And by all means, do not treat Cassandra as a relational Database. - Beware
of the limitations of CQL in contrast to SQL.
I don't want to argue angainst Cassandra because I like it for what it was
primarly designed - horizontal scalability for HUGE amounts of data.
It is good to access your Data by Key, but not for searching. High
Availibility is a nice giveaway here.
If you end having only one Table in C*, maybe something like Redis would
work for your needs, too.
Some hints from my own expierience with it - if you choose to use Cassandra:
Have at least as much Racks as Replication Factor - Replication Factor of 3
means you want to have at least 3 Racks.
Choose your Partitioning wisely - it starts becoming relevant from 10 mio.
Am Di., 10. Juli 2018 um 18:18 Uhr schrieb Jeff Jirsa <jji...@gmail.com>:
> On Tue, Jul 10, 2018 at 8:29 AM, Code Wiget <codewige...@gmail.com> wrote:
>> I have been tasked with picking and setting up a database with the
>> following characteristics:
>> - Ultra-high availability - The real requirement is uptime - our
>> whole platform becomes inaccessible without a “read” from the database. We
>> need the read to authenticate users.

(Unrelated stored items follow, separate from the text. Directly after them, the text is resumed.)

We ran r2SCAN+SOC on a neutral Rb-site vacancy in vacancy-ordered double perovskite Rb₂WCl₆ (No. 225) (36 atoms per supercell, pure elements as reference) (remark: doubtful: it includes the strain energy of another functional's geometry) and found that its formation energy is 3.19 eV. We ran PBE on the neutral F self-interstitial in Ca₃PbF₈ (No. 123) (24 atoms per supercell, pure elements as reference) and found that its formation energy is -0.32 eV.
We ran DFT (r2SCAN) on CaAl₂Te₄ in P4/nbm ((001) plane strained biaxially by -1%) and found that its ΔE vs. the undeformed cell is 1.182 meV per atom and its average in-plane normal stress (+ tensile, − compressive) is -0.605 GPa. When Cu2B2S3Se in C2 (-1% biaxial strain in the (001) plane) is calculated with DFT-PBEsol, the ΔE vs. the undeformed cell is 1.906 meV per atom and the average in-plane normal stress (+ tensile, − compressive) is -2.139 GPa. We ran DFT (LDA) on SrPtTeO₆ in P312 ((0001) plane strained biaxially by -1.5%) and found that its ΔE vs. the undeformed cell is 5.581 meV per atom and its average in-plane normal stress (+ tensile, − compressive) is -4.287 GPa. When ordered Mg₀.₂₅Cd₀.₅Hg₀.₂₅S in I-42m ((001) biaxial strain, ε_∥ = +1%, ε_⊥ = 0) is calculated with PET-OMat-S (machine-learned potential), the ΔE vs. the undeformed cell is 1.743 meV per atom and the average in-plane normal stress (+ tensile, − compressive) is 1.070 GPa. When Heusler TiFe₂Sn (sheared by +3.6% between the [001] and [110] axes) is calculated with MACE-MPA-0 (machine-learned potential), the ΔE vs. the undeformed cell is 5.859 meV per atom and the shear stress is 3.796 GPa. When Ca₂VAsO₇ in Cm ([100] axis strained uniaxially by +1%) is calculated with PET-MAD-S 1.6 (machine-learned potential), the ΔE vs. the undeformed cell is 0.476 meV per atom and the stress along the uniaxial loading direction (positive for tension) is 1.055 GPa. We ran PET-MAD-S 1.6 (machine-learned potential) on ordered Mg₀.₅Cd₀.₅SiP₂ in I-4 ((001) plane strained biaxially by +1.2%) and found that its ΔE vs. the undeformed cell is 1.790 meV per atom and its average in-plane normal stress (+ tensile, − compressive) is 1.094 GPa. When chalcostibite CuSbS2 in Pnma (+1% uniaxial strain along [001]) is calculated with PET-OMat-S (machine-learned potential), the ΔE vs. the undeformed cell is 0.295 meV per atom and the stress along the uniaxial loading direction (positive for tension) is 0.448 GPa. When Y2O2Te in I4/mmm (+1.6% uniaxial strain along [100]) is calculated with DFT (r2SCAN), the ΔE vs. the undeformed cell is 2.604 meV per atom and the stress along the uniaxial loading direction (positive for tension) is 2.806 GPa. We ran DFT (LDA) on ordered PbCdS₁.₅Te₀.₅ in Pm ([010] axis strained uniaxially by +3%) and found that its ΔE vs. the undeformed cell is 2.897 meV per atom and its stress along the uniaxial loading direction (positive for tension) is 1.084 GPa. When RbTlPdF3Br in Pm (-2% biaxial strain in the (001) plane) is calculated with vdW-DF, the ΔE vs. the undeformed cell is 2.579 meV per atom and the average in-plane normal stress (+ tensile, − compressive) is -0.856 GPa. When TiMo₇ in P4/mmm ((001) plane strained biaxially by -3%) is calculated with PET-OMat-S (machine-learned potential), the ΔE vs. the undeformed cell is 40.76 meV per atom and the average in-plane normal stress (+ tensile, − compressive) is -14.33 GPa. When Cd2Zn3S3Se2 in Imm2 (+2% biaxial strain in the (010) plane) is calculated with Stillinger-Weber (force field), the ΔE vs. the undeformed cell is 7.374 meV per atom and the average in-plane normal stress (+ tensile, − compressive) is 2.536 GPa. We ran mBEEF on magnesium cyanamide in R-3m ((11-20) plane strained biaxially by +1%) and found that its ΔE vs. the undeformed cell is 1.399 meV per atom and its average in-plane normal stress (+ tensile, − compressive) is 2.935 GPa. When quicklime (sheared by +3% between the [110] and [001] axes) is calculated with optB86b-vdW, the ΔE vs. the undeformed cell is 2.915 meV per atom and the shear stress is 2.257 GPa. We ran DFT (r2SCAN) on MgCd4S2Se3 in Imm2 (+1.5% biaxial strain in the (001) plane) and found that its ΔE vs. the undeformed cell is 1.625 meV per atom and its average in-plane normal stress (+ tensile, − compressive) is 0.634 GPa.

HfTiS2Se2 in C2/m by vdW-DF-cx → computed Eg 0.00 eV
EuAuGe in P-6m2 by M06-SX → computed Eg 0.00 eV
Al2Ga2S5Se in C2 by HSE06 → computed Eg 2.06 eV
Ag2RhCu in P4mm, on the lattice of Ir2RhCu by r²SCAN+SOC → computed Eg 0.00 eV
TiZrSnSe6 in R3 by r²SCAN+SOC (remark: doubtful: the gap is so narrow that the bands may be crossed or inverted) → computed Eg 0.05 eV
Pd3SeS5 in P3m1 by rVV10 → average volume per atom 18.7 A^3/atom
Cs2NaCdF6 in Fm-3m by SevenNet-0 (machine-learned potential) → E_form -2.34 eV atom⁻¹
RuCuIr2 in Fm-3m by LDA (remark: doubtful: the cell is unstable against strain in DFT) → elastic stiffness coefficient c11 170.8 GPa, elastic stiffness coefficient c12 377.9 GPa, elastic stiffness coefficient c44 111.8 GPa
SrMoF6 in I4/m by optB88-vdW → total magnetic moment per atom 0.25 Bohr magnetons per atom
Ti2Mo in Cmcm by HSE06 → average volume per atom 16.3 A^3/atom
CuZnBi in F-43m by PBEsol (remark: without LO-TO splitting) → highest-frequency Γ mode without LO–TO splitting 156 cm-1
SiSTe in R-3m, +1.5% biaxial strain in the (0001) plane by r²SCAN+D3(BJ) → average volume per atom 23.1 A^3/atom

Calculations on TbTiSi [P4/nmm] with r2SCAN yield a ΔH_f of -0.73 eV per atom.
With r2SCAN, we obtain for gadolinium yttrium arsenide (GdY₂As₂) [Immm] a ΔH_f of -1.34 eV per atom.
Calculations on barium tantalum sulfide (Ba₅Ta₄S₁₅) [P6₃/mmc] with HSEsol yield a ΔH_f of -1.68 eV per atom.
Calculations on CdSnSeBr₂ [Pnma] with r²SCAN+rVV10 yield a ΔH_f of -0.71 eV per atom.
Calculations on UNiSi [Pnma] (no spin) with r2SCAN yield a ΔH_f of -0.37 eV per atom.
With r2SCAN, we obtain for copper gold oxide (CuAuO₂) [P2₁/c] a ΔH_f of -0.38 eV per atom.
With r²SCAN+rVV10, we obtain for Hg₂Cd₅S₆Cl₂ [Imm2] a ΔH_f of -0.70 eV per atom.
With r²SCAN+rVV10, we obtain for Mo2(OH)Cl5 [Pm] a ΔH_f of -1.22 eV per atom.
With PBE, we obtain for the Li-Ga compound Li₂Ga [Cmcm] a ΔH_f of -0.30 eV per atom. Experimentally, it has a formation enthalpy of -73.8 kJ/mol, or -0.255 eV per atom (by direct reaction calorimetry).
Calculations on KGaF4 [I-42m] with r²SCAN+rVV10 yield a ΔH_f of -2.93 eV per atom.
Calculations on SnAs₂S₅ [C2] with PBE yield a ΔH_f of -0.19 eV per atom.
Calculations on BeGeN₂ [P4₁2₁2] with r2SCAN yield a ΔH_f of -0.72 eV per atom.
Simulation summary

Formula, Case, Theory, Zero-point correction to the reaction energy (from the separated reactants to the separated products) [eV]
monoclinic HfO2(-111) ALD starting surface with 2.3 terminal hydroxyls and 2.3 bridging hydroxyls (OH) per nm², "reaction O-HfCl3* + OH → O-HfCl2(OH)* + Cl (ligand's substitution by a radical; following O-H* + HfCl4 → O-HfCl3* + HCl; the grafted Hf is bonded to two O and one OH of the surface), 1.31 nm² cell", r2SCAN+rVV10, 0.13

Databases will never be spread across
>> multiple networks.
> Sooner or later life will happen and you're going to have some
> unavailability - may be worth taking the time to make it fail gracefully
> (cache auth responses, etc).
>> - Reasonably quick access speeds
>> - Very low data storage - The data storage is very low - for 10
>> million users, we would have around 8GB of storage total.
>> Having done a bit of research on Cassandra, I think the optimal approach
>> for my use-case would be to replicate the data on *ALL* nodes possible,
>> but require reads to only have a consistency level of one. So, in the case
>> that a node goes down, we can still read/write to other nodes. It is not
>> very important that a read be unanimously agreed upon, as long as Cassandra
>> is eventually consistent, within around 1s, then there shouldn’t be an
> Seems like a reasonably good fit, but there's no 1s guarantee - it'll
> USUALLY happen within milliseconds, but the edge cases don't have a strict
> guarantee at all (imagine two hosts in adjacent racks, the link between the
> two racks goes down, but both are otherwise functional - a query at ONE in
> either rack would be able to read and write data, but it would diverge
> between the two racks for some period of time).
>> When I go to set up the database though, I am required to set a
>> replication factor to a number - 1,2,3,etc. So I can’t just say “ALL” and
>> have it replicate to all nodes.
> That option doesn't exist. It's been proposed (and exists in Datastax
> Enterprise, which is a proprietary fork), but reportedly causes quite a bit
> of pain when misused, so people have successfully lobbied against it's
> inclusion in OSS Apache Cassandra. You could (assuming some basic java
> knowledge) extend NetworkTopologyStrategy to have it accomplish this, but I
> imagine you don't REALLY want this unless you're frequently auto-scaling
> nodes in/out of the cluster. You should probably just pick a high RF and
> you'll be OK with it.
>> Right now, I have a 2 node cluster with replication factor 3. Will this
>> cause any issues, having a RF > #nodes? Or is there a way to just have it
>> copy to *all* nodes?
> It's obviously not the intended config, but I don't think it'll cause many
>> Is there any way that I can tune Cassandra to be more read-optimized?
> Yes - definitely use leveled compaction instead of STCS (the default), and
> definitely take the time to tune the JVM args - read path generates a lot
> of short lived java objects, so a larger eden will help you (maybe up to
> 40-50% of max heap size).
>> Finally, I have some misgivings about how well Cassandra fits my
>> use-case. Please, if anyone has a suggestion as to why or why not it is a
>> good fit, I would really appreciate your input! If this could be done with
>> a simple SQL database and this is overkill, please let me know.
>> Thanks for your input!